Having grown up in the Bridgeland community, Bridgeland Distillery co-founder, Daniel Pleznik knows this all to well. Bridgeland’s success has been recognized by all of the awards that their spirits have won over the last few years, including the 2021 Alberta Spirits Awards’ Distillery of the Year. But its sense of place within the local community has garnered a strong local following that allows the distillery to thrive and innovate.
That sense of community also translates to long-lasting partnerships further afield. The term grain-to-glass gets mentioned a lot when discussing craft spirits, but many times it’s just mentioned in passing without delving into what it means for each distillery. For Bridgeland, it means establishing relationships with local farms in order to source grains that are grown, harvested and even malted within the surrounding rich farmlands of southern Alberta. The barley for their Glenbow single malt whisky (review coming soon), for instance, originated from a single family farm (Hamill Farms in Penhold, south of Red Deer).
Bridgeland Distillery’s logo, which depicts the nearby Reconciliation Bridge (formerly Langevin Bridge), is itself a reflection of the surrounding community. It is both a symbol of its ability to connect the population of Bridgeland-Riverside in a literal sense as well as bringing Calgarians and Indigenous Peoples together to remember past harms and heal historical injustices. It is times like these when inclusive communities make this world a better place.
The Bridgeland Distillery spirit in my glass today isn’t yet a whisky, but it’s well on its way to becoming one. The Taber Berbon Spirit is their take on a Bourbon-style mashbill, but with a very unique twist. Using 60% corn from Molnars Farm in Taber, 32% malted barley and 8% wheat (the latter two from Hamill Farms), the mashbill lacks the rye grain that typically gets used in this style of spirit. The high barley content reflects an interesting little trend that features a grain that usually exists as less than 10% of the mashbill in most Bourbons. This release is aged in new American oak (#4 char) for one year and is bottled at 45% abv.
Nose: This nose will be very familiar to those that have tried other high-barley Bourbons, such as those produced by Boulder Spirits. Yes, there is a slight buttery popcorn vibe, but lying underneath is an almost Scotch-like feel.
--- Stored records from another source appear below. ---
Relaxed structures: CaB2H8

In CaB2H8, one Ca atom in 4 was replaced by Sr, Ag or Ba. All runs used one cell of 44 atoms, in which the atoms and the lattice relaxed.

CaB2H8 (P42/m), relaxed in r2SCAN (VASP):
{"group": "P4_2/m", "cell": {"a": 6.655, "c": 4.374}, "sites": [["B", "4j", 0.1857, 0.7238, 0], ["Ca", "2d", 0, 0.5, 0.5], ["H", "4j", 0.0129, 0.665, 0], ["H", "4j", 0.0944, 0.1702, 0.5], ["H", "8k", 0.2765, 0.6649, 0.226]]}

CaB2H8 (P42/m), relaxed in AM05 (VASP):
{"group": "P4_2/m", "cell": {"a": 6.713, "c": 4.331}, "sites": [["B", "4j", 0.1856, 0.7175, 0], ["Ca", "2d", 0, 0.5, 0.5], ["H", "4j", 0.0096, 0.6668, 0], ["H", "4j", 0.1001, 0.1754, 0.5], ["H", "8k", 0.2743, 0.6554, 0.23]]}

CaB2H8 (P42/m), relaxed in OFR2 (VASP):
{"group": "P4_2/m", "cell": {"a": 6.592, "c": 4.339}, "sites": [["B", "4j", 0.1833, 0.7234, 0], ["Ca", "2d", 0, 0.5, 0.5], ["H", "4j", 0.0068, 0.666, 0], ["H", "4j", 0.0917, 0.1694, 0.5], ["H", "8k", 0.2754, 0.6623, 0.229]]}

Sr substituting for Ca in CaB2H8 (P42/m), 1 in 4, relaxed in r2SCAN (VASP):
{"group": "C2/m", "cell": {"a": 13.4, "b": 8.876, "c": 9.476, "beta": 134.73}, "sites": [["B", "4i", 0.0199, 0.5, 0.8162], ["B", "4i", 0.0271, 0, 0.8264], ["B", "8j", 0.2092, 0.2582, 0.7256], ["Ca", "2d", 0, 0.5, 0.5], ["Ca", "4g", 0, 0.25, 0], ["H", "4i", 0.0746, 0, 0.992], ["H", "4i", 0.0781, 0.5, 0.9885], ["H", "4i", 0.1156, 0.5, 0.8269], ["H", "4i", 0.1287, 0, 0.8504], ["H", "8j", 0.0464, 0.1114, 0.2676], ["H", "8j", 0.0545, 0.3885, 0.2724], ["H", "8j", 0.0933, 0.2563, 0.664], ["H", "8j", 0.211, 0.2422, 0.0951], ["H", "8j", 0.2253, 0.3708, 0.6694], ["H", "8j", 0.2278, 0.1479, 0.6689], ["Sr", "2c", 0, 0, 0.5]]}

Sr substituting for Ca in CaB2H8 (P42/m), 1 in 4, relaxed in PBEsol (GPAW):
{"group": "C2/m", "cell": {"a": 13.162, "b": 8.731, "c": 9.318, "beta": 134.76}, "sites": [["B", "4i", 0.0206, 0.5, 0.8127], ["B", "4i", 0.028, 0, 0.8249], ["B", "8j", 0.2124, 0.2577, 0.7303], ["Ca", "2d", 0, 0.5, 0.5], ["Ca", "4g", 0, 0.25, 0], ["H", "4i", 0.0742, 0, 0.9933], ["H", "4i", 0.0755, 0.5, 0.9869], ["H", "4i", 0.1234, 0.5, 0.8335], ["H", "4i", 0.1348, 0, 0.8555], ["H", "8j", 0.047, 0.1141, 0.2734], ["H", "8j", 0.055, 0.3857, 0.2813], ["H", "8j", 0.0916, 0.2565, 0.6611], ["H", "8j", 0.2103, 0.2441, 0.0867], ["H", "8j", 0.2332, 0.3735, 0.6783], ["H", "8j", 0.2343, 0.1451, 0.675], ["Sr", "2c", 0, 0, 0.5]]}

Sr substituting for Ca in CaB2H8 (P42/m), 1 in 4, relaxed in AM05 (VASP):
{"group": "C2/m", "cell": {"a": 13.482, "b": 8.811, "c": 9.537, "beta": 134.81}, "sites": [["B", "4i", 0.0175, 0.5, 0.8166], ["B", "4i", 0.0242, 0, 0.8243], ["B", "8j", 0.2076, 0.2594, 0.7216], ["Ca", "2d", 0, 0.5, 0.5], ["Ca", "4g", 0, 0.2501, 0], ["H", "4i", 0.0747, 0, 0.9926], ["H", "4i", 0.0806, 0.5, 0.992], ["H", "4i", 0.1117, 0.5, 0.8233], ["H", "4i", 0.1258, 0, 0.8476], ["H", "8j", 0.0499, 0.1132, 0.2691], ["H", "8j", 0.0577, 0.3869, 0.2707], ["H", "8j", 0.0929, 0.2566, 0.6654], ["H", "8j", 0.2106, 0.2389, 0.098], ["H", "8j", 0.2209, 0.3734, 0.6612], ["H", "8j", 0.2256, 0.147, 0.6646], ["Sr", "2c", 0, 0, 0.5]]}

Sr substituting for Ca in CaB2H8 (P42/m), 1 in 4, relaxed in OFR2 (VASP):
{"group": "C2/m", "cell": {"a": 13.245, "b": 8.805, "c": 9.366, "beta": 134.52}, "sites": [["B", "4i", 0.022, 0.5, 0.8189], ["B", "4i", 0.0291, 0, 0.8291], ["B", "8j", 0.2084, 0.2581, 0.725], ["Ca", "2d", 0, 0.5, 0.5], ["Ca", "4g", 0, 0.2502, 0], ["H", "4i", 0.0784, 0, 0.9982], ["H", "4i", 0.0817, 0.5, 0.9944], ["H", "4i", 0.1188, 0.5, 0.8284], ["H", "4i", 0.1316, 0, 0.8514], ["H", "8j", 0.0461, 0.1128, 0.2664], ["H", "8j", 0.0539, 0.3871, 0.2711], ["H", "8j", 0.0911, 0.2559, 0.6648], ["H", "8j", 0.2103, 0.2413, 0.0927], ["H", "8j", 0.2238, 0.3721, 0.6658], ["H", "8j", 0.2275, 0.1461, 0.6675], ["Sr", "2c", 0, 0, 0.5]]}

Ba substituting for Ca in CaB2H8 (P42/m), 1 in 4, relaxed in r2SCAN (VASP):
{"group": "C2/m", "cell": {"a": 13.505, "b": 9.07, "c": 9.583, "beta": 134.58}, "sites": [["B", "4i", 0.0202, 0.5, 0.8189], ["B", "4i", 0.0348, 0, 0.8412], ["B", "8j", 0.2125, 0.2674, 0.7258], ["Ba", "2c", 0, 0, 0.5], ["Ca", "2d", 0, 0.5, 0.5], ["Ca", "4g", 0, 0.2494, 0], ["H", "4i", 0.077, 0, 0.0015], ["H", "4i", 0.0811, 0.5, 0.9908], ["H", "4i", 0.112, 0.5, 0.8227], ["H", "4i", 0.1368, 0, 0.8681], ["H", "8j", 0.0379, 0.109, 0.2541], ["H", "8j", 0.0539, 0.3908, 0.2667], ["H", "8j", 0.0964, 0.2639, 0.6614], ["H", "8j", 0.2107, 0.2366, 0.0976], ["H", "8j", 0.2299, 0.3799, 0.6756], ["H", "8j", 0.2324, 0.162, 0.6682]]}

Ba substituting for Ca in CaB2H8 (P42/m), 1 in 4, relaxed in PBEsol (GPAW):
{"group": "C2/m", "cell": {"a": 13.268, "b": 8.927, "c": 9.435, "beta": 134.6}, "sites": [["B", "4i", 0.1953, 0, 0.1605], ["B", "4i", 0.2061, 0.5, 0.1866], ["B", "8j", 0.0161, 0.2332, 0.7317], ["Ba", "2d", 0, 0.5, 0.5], ["Ca", "2c", 0, 0, 0.5], ["Ca", "4g", 0, 0.2492, 0], ["H", "4i", 0.0739, 0, 0.9975], ["H", "4i", 0.09, 0.5, 0.0131], ["H", "4i", 0.2092, 0, 0.8281], ["H", "4i", 0.2305, 0.5, 0.8722], ["H", "8j", 0.0514, 0.1176, 0.3133], ["H", "8j", 0.0633, 0.3406, 0.3247], ["H", "8j", 0.0644, 0.2357, 0.6588], ["H", "8j", 0.1215, 0.2391, 0.9112], ["H", "8j", 0.2199, 0.1115, 0.2594], ["H", "8j", 0.2215, 0.388, 0.2774]]}

Ba substituting for Ca in CaB2H8 (P42/m), 1 in 4, relaxed in AM05 (VASP):
{"group": "C2/m", "cell": {"a": 13.616, "b": 9.01, "c": 9.619, "beta": 134.71}, "sites": [["B", "4i", 0.1947, 0, 0.1653], ["B", "4i", 0.1969, 0.5, 0.1807], ["B", "8j", 0.0128, 0.2308, 0.724], ["Ba", "2d", 0, 0.5, 0.5], ["Ca", "2c", 0, 0, 0.5], ["Ca", "4g", 0, 0.2492, 0], ["H", "4i", 0.0763, 0, 0.0031], ["H", "4i", 0.0888, 0.5, 0.0052], ["H", "4i", 0.2122, 0, 0.8178], ["H", "4i", 0.2317, 0.5, 0.8647], ["H", "8j", 0.0568, 0.1175, 0.3322], ["H", "8j", 0.0632, 0.3386, 0.3321], ["H", "8j", 0.068, 0.2361, 0.6636], ["H", "8j", 0.1115, 0.2305, 0.9022], ["H", "8j", 0.2056, 0.3894, 0.2648], ["H", "8j", 0.2172, 0.1108, 0.2609]]}

Ba substituting for Ca in CaB2H8 (P42/m), 1 in 4, relaxed in OFR2 (VASP):
{"group": "C2/m", "cell": {"a": 13.355, "b": 8.987, "c": 9.477, "beta": 134.52}, "sites": [["B", "4i", 0.021, 0.5, 0.8199], ["B", "4i", 0.0354, 0, 0.8419], ["B", "8j", 0.2118, 0.2669, 0.7271], ["Ba", "2c", 0, 0, 0.5], ["Ca", "2d", 0, 0.5, 0.5], ["Ca", "4g", 0, 0.2498, 0], ["H", "4i", 0.0792, 0, 0.0056], ["H", "4i", 0.0833, 0.5, 0.995], ["H", "4i", 0.1145, 0.5, 0.8238], ["H", "4i", 0.1388, 0, 0.8681], ["H", "8j", 0.039, 0.1106, 0.2552], ["H", "8j", 0.0546, 0.3891, 0.2674], ["H", "8j", 0.0943, 0.2628, 0.664], ["H", "8j", 0.2093, 0.2347, 0.093], ["H", "8j", 0.2276, 0.3802, 0.672], ["H", "8j", 0.2326, 0.159, 0.6702]]}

This presents itself in the form of light tropical notes of mango and mandarin orange as well as barley sugar and a light scent of cocoa powder. The dusty grain bin note that I get from young wheat spirit is very faint. The barrel has obviously not fully taken hold, but there is a little bit of vanilla and sponge toffee sweetness to let you know it’s there.
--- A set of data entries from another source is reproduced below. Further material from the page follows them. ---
Relaxed structures: I4/mmm CaO2(001) on F-43m AgI(100)

4 cells of CaO2(001) on 2 of AgI(100), with [010] along [001]; the film is strained by −0.5% and −0.5% in the plane and +0.7% along its normal. The learned potential PET-MAD placed the film on the substrate, for up to three pairs of terminations. DFT then relaxed up to 6 Å on each side of the interface, with the rest of the substrate held and the rest of the film rigid, and the same atoms of each slab alone.

The interface (12 Ag, 24 Ca, 12 I and 48 O atoms), relaxed in r2SCAN+rVV10:
96
Lattice="4.6049 4.6049 0 -4.6049 4.6049 0 0 0 51.2" pbc="T T F"
I -0.005 2.928 6.9
I -0.011 6.915 7.069
Ag -0.034 0.338 7.573
Ag 2.155 2.163 8.554
Ag 2.426 6.778 8.55
I -2.315 4.547 10.278
I 2.312 4.552 10.276
Ag 0 0 11.923
Ag 0 4.605 11.923
I 0 2.302 13.551
I 0 6.907 13.551
Ag -2.302 2.302 15.179
Ag 2.302 2.302 15.179
I -2.302 4.605 16.807
I 2.302 4.605 16.807
Ag 0 0 18.435
Ag 0 4.605 18.435
I 0.121 2.314 20.07
I 0.123 6.895 20.07
Ag -2.07 2.451 21.791
Ag -2.069 6.753 21.787
Ag -0.403 4.601 23.148
I 2.249 4.602 23.243
I -3.049 4.603 23.335
O 2.02 2.294 26.044
O -0.268 4.613 25.992
O 2.022 6.929 26.044
O 4.312 4.611 26.073
Ca -2.585 4.611 26.795
Ca 2.022 4.61 26.771
Ca -0.281 2.304 26.9
Ca -0.281 6.916 26.9
O 2.022 2.324 27.55
O -0.294 4.609 27.506
O 2.021 6.895 27.55
O 4.335 4.61 27.576
O -0.287 2.332 29.393
O -2.581 4.624 29.39
O 2.007 4.624 29.39
O -0.287 6.917 29.393
Ca 2.018 2.316 30.12
Ca 4.319 4.618 30.113
Ca 2.018 6.921 30.119
Ca -0.283 4.618 30.152
O -0.281 2.31 30.884
O -2.584 4.612 30.884
O 2.021 4.612 30.884
O -0.281 6.915 30.884
O 2.021 2.31 32.718
O -0.281 4.612 32.718
O 4.324 4.612 32.718
O 2.021 6.915 32.718
Ca -0.281 2.31 33.471
Ca -2.583 4.613 33.471
Ca 2.022 4.613 33.471
Ca -0.281 6.915 33.471
O 2.021 2.31 34.224
O -0.281 4.612 34.224
O 4.324 4.612 34.224
O 2.021 6.915 34.224
O -0.281 2.31 36.058
O -2.583 4.612 36.058
O 2.021 4.612 36.058
O -0.281 6.915 36.058
Ca 2.022 2.31 36.812
Ca -0.281 4.613 36.812
Ca 4.324 4.613 36.812
Ca 2.022 6.915 36.812
O -0.281 2.31 37.565
O -2.584 4.612 37.565
O 2.021 4.612 37.565
O -0.281 6.915 37.565
O 2.021 2.31 39.399
O -0.281 4.612 39.399
O 4.324 4.612 39.399
O 2.021 6.915 39.399
Ca -0.288 2.313 40.135
Ca -2.59 4.615 40.135
Ca 2.015 4.615 40.135
Ca -0.288 6.918 40.135
O 2.01 2.316 40.898
O -0.293 4.618 40.898
O 4.312 4.618 40.898
O 2.01 6.921 40.898
O -0.28 2.306 42.765
O -2.583 4.609 42.765
O 2.022 4.609 42.765
O -0.28 6.911 42.765
Ca 2.022 2.306 43.456
Ca -0.281 4.609 43.456
Ca 4.324 4.609 43.456
Ca 2.022 6.911 43.456
O -0.281 2.303 44.275
O -2.584 4.605 44.275
O 2.021 4.605 44.275
O -0.281 6.908 44.275

The strained slab of I4/mmm CaO2(001) alone (24 Ca and 48 O atoms), relaxed in r2SCAN+rVV10:
72
Lattice="4.6049 4.6049 0 -4.6049 4.6049 0 0 0 32" pbc="T T F"
O 2.023 2.311 6.896
O -0.279 4.613 6.896
O 4.325 4.613 6.896
O 2.023 6.916 6.896
Ca -0.279 2.309 7.705
Ca -2.582 4.612 7.705
Ca 2.023 4.612 7.705
Ca -0.279 6.914 7.705
O 2.023 2.31 8.402
O -0.28 4.612 8.402
O 4.326 4.612 8.402
O 2.023 6.914 8.402
O -0.284 2.324 10.251
O -2.587 4.627 10.251
O 2.018 4.627 10.251
O -0.284 6.93 10.251
Ca 2.021 2.317 10.983
Ca -0.282 4.619 10.982
Ca 4.323 4.619 10.983
Ca 2.021 6.921 10.983
O -0.279 2.308 11.743
O -2.582 4.61 11.743
O 2.023 4.61 11.743
O -0.279 6.913 11.743
O 2.024 2.308 13.578
O -0.279 4.61 13.578
O 4.326 4.61 13.578
O 2.024 6.913 13.578
Ca -0.278 2.308 14.331
Ca -2.581 4.611 14.331
Ca 2.024 4.611 14.331
Ca -0.278 6.913 14.331
O 2.023 2.308 15.084
O -0.279 4.61 15.084
O 4.326 4.61 15.084
O 2.023 6.913 15.084
O -0.279 2.308 16.918
O -2.581 4.61 16.918
O 2.024 4.61 16.918
O -0.279 6.913 16.918
Ca 2.024 2.308 17.672
Ca -0.278 4.611 17.672
Ca 4.327 4.611 17.672
Ca 2.024 6.913 17.672
O -0.279 2.308 18.424
O -2.582 4.61 18.424
O 2.023 4.61 18.424
O -0.279 6.913 18.424
O 2.024 2.308 20.259
O -0.279 4.61 20.259
O 4.326 4.61 20.259
O 2.024 6.913 20.259
Ca -0.285 2.311 20.995
Ca -2.588 4.613 20.995
Ca 2.017 4.613 20.995
Ca -0.285 6.916 20.995
O 2.012 2.314 21.758
O -0.29 4.616 21.758
O 4.314 4.616 21.758
O 2.012 6.919 21.758
O -0.278 2.304 23.625
O -2.58 4.607 23.625
O 2.025 4.607 23.625
O -0.278 6.909 23.625
Ca 2.024 2.304 24.316
Ca -0.278 4.607 24.316
Ca 4.327 4.607 24.316
Ca 2.024 6.909 24.316
O -0.279 2.301 25.135
O -2.582 4.604 25.135
O 2.023 4.604 25.135
O -0.279 6.906 25.135

The interface (12 Ag, 24 Ca, 12 I and 48 O atoms), relaxed in r2SCAN+rVV10:
96
Lattice="4.6049 4.6049 0 -4.6049 4.6049 0 0 0 56" pbc="T T F"
I -0.002 6.922 7.488
Ag -1.488 6.909 9.737
Ag 1.487 6.923 9.738
I 2.299 4.615 11.138
I -2.303 4.618 11.154
Ag -0.009 0.016 12.82
Ag 0.007 4.588 12.822
I 0 2.302 14.445
I 0 6.907 14.445
Ag -2.302 2.302 16.073
Ag 2.302 2.302 16.073
I -2.302 4.605 17.701
I 2.302 4.605 17.701
Ag 0 0 19.329
Ag 0 4.605 19.329
I 0 2.302 20.957
I 0 6.907 20.957
Ag 2.275 2.315 22.583
Ag 2.265 6.867 22.612
I -2.117 4.612 24.198
I 2.507 4.574 24.244
Ag 0.403 0.85 25.701
Ag 0.342 3.754 25.654
I -0.859 2.3 27.571
O 1.897 2.3 30.262
O -0.416 4.602 30.262
O 4.187 4.605 30.261
O 1.876 6.907 30.263
Ca -0.406 2.299 31.029
Ca -2.715 4.601 31.095
Ca 1.891 4.601 31.093
Ca -0.415 6.904 31.085
O 1.888 2.299 31.768
O -0.412 4.607 31.767
O 4.195 4.595 31.766
O 1.895 6.902 31.767
O -0.425 2.314 33.608
O -2.726 4.618 33.609
O 1.877 4.618 33.609
O -0.424 6.921 33.61
Ca 1.88 2.307 34.345
Ca -0.421 4.607 34.349
Ca 4.184 4.611 34.35
Ca 1.883 6.912 34.346
O -0.417 2.298 35.101
O -2.72 4.601 35.101
O 1.885 4.601 35.101
O -0.417 6.903 35.101
O 1.886 2.298 36.935
O -0.417 4.601 36.935
O 4.188 4.601 36.935
O 1.886 6.903 36.935
Ca -0.416 2.299 37.689
Ca -2.719 4.601 37.689
Ca 1.886 4.601 37.689
Ca -0.416 6.904 37.689
O 1.885 2.298 38.441
O -0.417 4.601 38.441
O 4.188 4.601 38.441
O 1.885 6.903 38.441
O -0.417 2.298 40.276
O -2.719 4.601 40.276
O 1.886 4.601 40.276
O -0.417 6.903 40.276
Ca 1.886 2.299 41.029
Ca -0.416 4.601 41.029
Ca 4.189 4.601 41.029
Ca 1.886 6.904 41.029
O -0.417 2.298 41.782
O -2.72 4.601 41.782
O 1.885 4.601 41.782
O -0.417 6.903 41.782
O 1.886 2.298 43.616
O -0.417 4.601 43.616
O 4.188 4.601 43.616
O 1.886 6.903 43.616
Ca -0.423 2.301 44.352
Ca -2.726 4.604 44.352
Ca 1.879 4.604 44.352
Ca -0.423 6.906 44.352
O 1.874 2.304 45.115
O -0.428 4.607 45.115
O 4.176 4.607 45.115
O 1.874 6.909 45.115
O -0.416 2.295 46.982
O -2.718 4.597 46.982
O 1.887 4.597 46.982
O -0.416 6.9 46.982
Ca 1.886 2.295 47.673
Ca -0.416 4.597 47.673
Ca 4.189 4.597 47.673
Ca 1.886 6.9 47.673
O -0.417 2.291 48.492
O -2.72 4.594 48.492
O 1.885 4.594 48.492
O -0.417 6.896 48.492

Palate: The entry is buttery with a slight honey sweetness. A little vanilla cream is in there, for sure. The transition into the development introduces orchard fruits alongside the citrus. Mostly ripe pears. Mid-development brings back that cocoa powder I got on the nose. What starts out as light caramel transitions to dark sponge toffee at the end of the development. This is actually spicier than I was expecting, given its proof and mashbill with cinnamon, ginger and even a grating of nutmeg and a crack of fresh black pepper.
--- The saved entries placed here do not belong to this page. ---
Relaxed structures: F-43m ZnTe(110) on Fm-3m ZrO2(110)

3 cells of ZnTe(110) on 4 of ZrO2(110), with [1-1-2] along [1-10]; the film is strained by −3.6% and −3.6% in the plane and +2.9% along its normal. The learned potential PET-MAD placed the film on the substrate, for up to three pairs of terminations. DFT then relaxed up to 6 Å on each side of the interface, with the rest of the substrate held and the rest of the film rigid, and the same atoms of each slab alone.

The interface (88 O, 27 Te, 27 Zn and 44 Zr atoms), relaxed in r2SCAN+rVV10:
186
Lattice="7.1852 0 0 0 10.1614 0 0 0 53.76" pbc="T T F"
O 1.797 1.227 7.397
O 5.389 1.227 7.397
O 1.796 3.863 7.396
O 5.388 3.863 7.396
O 1.797 6.308 7.397
O 5.389 6.308 7.397
O 1.796 8.944 7.396
O 5.388 8.944 7.396
Zr 0.001 5.079 7.66
Zr 3.593 5.079 7.66
Zr 0.001 10.16 7.66
Zr 3.593 10.16 7.66
Zr 1.798 2.539 9.051
Zr 5.391 2.539 9.051
Zr 1.798 7.62 9.051
Zr 5.391 7.62 9.051
O 0.001 1.272 9.233
O 3.593 1.272 9.233
O 0.002 3.796 9.232
O 3.594 3.796 9.232
O 0.001 6.353 9.233
O 3.593 6.353 9.233
O 0.002 8.877 9.232
O 3.594 8.877 9.232
O 1.797 1.271 11.027
O 5.39 1.271 11.027
O 1.797 3.819 11.027
O 5.389 3.819 11.027
O 1.797 6.352 11.027
O 5.39 6.352 11.027
O 1.797 8.9 11.027
O 5.389 8.9 11.027
Zr 0 0 11.1
Zr 3.592 0 11.1
Zr 0 5.081 11.1
Zr 3.592 5.081 11.1
O 0 1.27 12.816
O 3.593 1.27 12.816
Zr 1.796 2.54 12.816
Zr 5.389 2.54 12.816
O 0 3.811 12.816
O 3.593 3.811 12.816
O 0 6.351 12.816
O 3.593 6.351 12.816
Zr 1.796 7.621 12.816
Zr 5.389 7.621 12.816
O 0 8.891 12.816
O 3.593 8.891 12.816
Zr 0 0 14.612
Zr 3.593 0 14.612
O 1.796 1.27 14.612
O 5.389 1.27 14.612
O 1.796 3.811 14.612
O 5.389 3.811 14.612
Zr 0 5.081 14.612
Zr 3.593 5.081 14.612
O 1.796 6.351 14.612
O 5.389 6.351 14.612
O 1.796 8.891 14.612
O 5.389 8.891 14.612
O 0 1.27 16.408
O 3.593 1.27 16.408
Zr 1.796 2.54 16.408
Zr 5.389 2.54 16.408
O 0 3.811 16.408
O 3.593 3.811 16.408
O 0 6.351 16.408
O 3.593 6.351 16.408
Zr 1.796 7.621 16.408
Zr 5.389 7.621 16.408
O 0 8.891 16.408
O 3.593 8.891 16.408
Zr 0 0 18.204
Zr 3.593 0 18.204
O 1.796 1.27 18.204
O 5.389 1.27 18.204
O 1.796 3.811 18.204
O 5.389 3.811 18.204
Zr 0 5.081 18.204
Zr 3.593 5.081 18.204
O 1.796 6.351 18.204
O 5.389 6.351 18.204
O 1.796 8.891 18.204
O 5.389 8.891 18.204
O 0 1.27 20.001
O 3.593 1.27 20.001
Zr 1.796 2.54 20.001
Zr 5.389 2.54 20.001
O 0 3.811 20.001
O 3.593 3.811 20.001
O 0 6.351 20.001
O 3.593 6.351 20.001
Zr 1.796 7.621 20.001
Zr 5.389 7.621 20.001
O 0 8.891 20.001
O 3.593 8.891 20.001
Zr 0.038 0.042 21.729
Zr 3.552 0.045 21.733
O 1.798 4.035 21.651
O 5.396 6.489 21.731
O 1.806 9.098 21.673
O 1.796 1.447 21.843
O 5.392 1.427 21.799
Zr 3.598 5.046 21.817
Zr 0.005 5.07 21.783
O 5.367 9.035 21.839
O 5.404 3.959 21.855
O 1.774 6.516 21.936
O 3.508 3.569 23.543
Zr 5.366 7.669 23.482
O 0.071 8.73 23.481
O 3.632 1.073 23.618
O 7.161 1.088 23.606
O 0.146 3.606 23.574
O 3.497 8.737 23.584
Zr 5.37 2.455 23.75
O 3.841 6.191 23.747
Zr 1.836 2.341 23.84
O 6.896 6.178 23.782
Zr 1.792 7.505 23.803
O 5.437 3.988 25.229
O 1.764 6.117 25.226
Zr 7.171 9.954 25.163
Zr 0.151 4.814 25.273
O 5.433 8.708 25.323
Zr 3.595 9.984 25.265
O 1.811 1.049 25.403
O 5.372 1.107 25.409
Zr 3.509 4.914 25.394
O 1.7 8.773 25.461
O 1.797 3.654 25.588
O 4.146 5.809 26.93
Te 0.706 6.071 28.233
Te 5.603 2.603 28.271
Te 3.362 9.308 28.302
Zn 3.302 6.669 28.355
Zn 0.642 3.626 28.967
Zn 5.53 0.217 29.087
Zn 4.678 3.372 30.594
Te 4.414 5.941 30.646
Zn 6.888 6.633 30.589
Zn 2.268 10.111 30.56
Te 2.189 2.536 30.684
Te 7.026 9.235 30.769
Te 0.906 5.912 32.837
Te 3.348 9.313 32.841
Te 5.735 2.537 32.855
Zn 1.015 3.327 32.893
Zn 3.372 6.718 32.892
Zn 5.804 10.118 32.91
Te 2.149 2.521 35.086
Zn 4.603 3.326 35.086
Te 4.544 5.908 35.086
Zn 6.998 6.713 35.086
Te 6.939 9.295 35.086
Zn 2.208 10.1 35.086
Te 5.742 2.521 37.3
Zn 1.01 3.326 37.3
Te 0.952 5.908 37.3
Zn 3.405 6.713 37.3
Te 3.347 9.295 37.3
Zn 5.801 10.1 37.3
Te 2.149 2.521 39.514
Zn 4.603 3.326 39.514
Te 4.544 5.908 39.514
Zn 6.998 6.713 39.514
Te 6.939 9.295 39.514
Zn 2.208 10.1 39.514
Zn 0.993 3.338 41.686
Zn 3.388 6.726 41.686
Zn 5.783 10.113 41.686
Te 5.718 2.538 41.757
Te 0.927 5.925 41.757
Te 3.322 9.312 41.757
Te 2.152 2.524 43.882
Te 4.547 5.911 43.882
Te 6.942 9.298 43.882
Zn 4.626 3.314 44.049
Zn 7.021 6.701 44.049
Zn 2.231 10.088 44.049
Zn 5.397 0.233 45.606
Zn 0.607 3.62 45.606
Zn 3.002 7.007 45.606
Te 5.581 2.644 46.395
Te 0.791 6.031 46.395
Te 3.186 9.418 46.395

The strained slab of F-43m ZnTe(110) alone (27 Te and 27 Zn atoms), relaxed in r2SCAN+rVV10:
54
Lattice="7.1852 0 0 0 10.1614 0 0 0 32" pbc="T T F"
Te 5.606 2.643 6.906
Te 0.816 6.031 6.907
Te 3.21 9.418 6.906
Zn 5.422 0.232 7.693
Zn 0.632 3.619 7.693
Zn 3.027 7.006 7.694
Zn 4.65 3.314 9.252
Zn 7.044 6.702 9.252
Zn 2.255 10.089 9.252
Te 2.175 2.525 9.418
Te 4.569 5.91 9.419
Te 6.965 9.299 9.419
Te 5.74 2.539 11.545
Te 0.951 5.926 11.545
Te 3.345 9.313 11.545
Zn 1.016 3.339 11.613
Zn 3.412 6.726 11.612
Zn 5.806 10.114 11.613
Te 2.171 2.522 13.786
Zn 4.625 3.328 13.785
Te 4.566 5.909 13.786
Zn 7.02 6.715 13.785
Te 6.961 9.296 13.786
Zn 2.23 10.102 13.785
Te 5.763 2.522 16
Zn 1.032 3.328 15.999
Te 0.973 5.909 16
Zn 3.427 6.715 15.999
Te 3.368 9.296 16
Zn 5.822 10.102 15.999
Te 2.171 2.522 18.214
Zn 4.625 3.328 18.213
Te 4.566 5.909 18.214
Zn 7.02 6.715 18.213
Te 6.961 9.296 18.214
Zn 2.23 10.102 18.213
Zn 1.015 3.34 20.386
Zn 3.41 6.727 20.386
Zn 5.805 10.114 20.386
Te 5.739 2.54 20.457
Te 0.949 5.927 20.457
Te 3.344 9.314 20.457
Te 2.173 2.526 22.582
Te 4.569 5.913 22.582
Te 6.964 9.3 22.582
Zn 4.648 3.316 22.748
Zn 7.043 6.703 22.748
Zn 2.253 10.09 22.748
Zn 5.419 0.234 24.306
Zn 0.629 3.621 24.306
Zn 3.024 7.008 24.306
Te 5.603 2.645 25.094
Te 0.812 6.032 25.094
Te 3.208 9.42 25.094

There is definitely a youthful grain character to this spirit, yet it doesn’t come off as harsh in any way. That’s a testament to the new make, which I really should try sometime. There’s so much going on here that it’s sometimes difficult to concentrate on it all.
Finish: Medium in length and a lovely balance between sweet, spice, sour and bitter. It’s really a combination of all the notes from the development fading in unison.
With water added
The char from the barrel is a little stronger with a few drops of water. The citrus shows up as a lemon/lime drop candy note. There’s a fresh cut hay character as well. Honestly, I would never guess that I’m nosing a spirit that was made with a Bourbon-style mash right now. There’s a nice floral nature to this too. The entry is a little sweeter with floral honey. Gone is the pear, replaced by quite a strong apricot note. The cocoa powder has faded significantly, but the dial has been turned up on the ginger.
This one caught me completely off guard. I had a preconceived notion that this was going to be a light, sweet spirit with a strong grainy youthfulness. That did not turn out to be the case whatsoever. There are some youthful moments here and there, but the quality of the new make and the uniqueness of the mashbill gave me some delightfully unexpected turns along the way. I will keep a very keen eye on this spirit as it transforms into a whisky. So should you.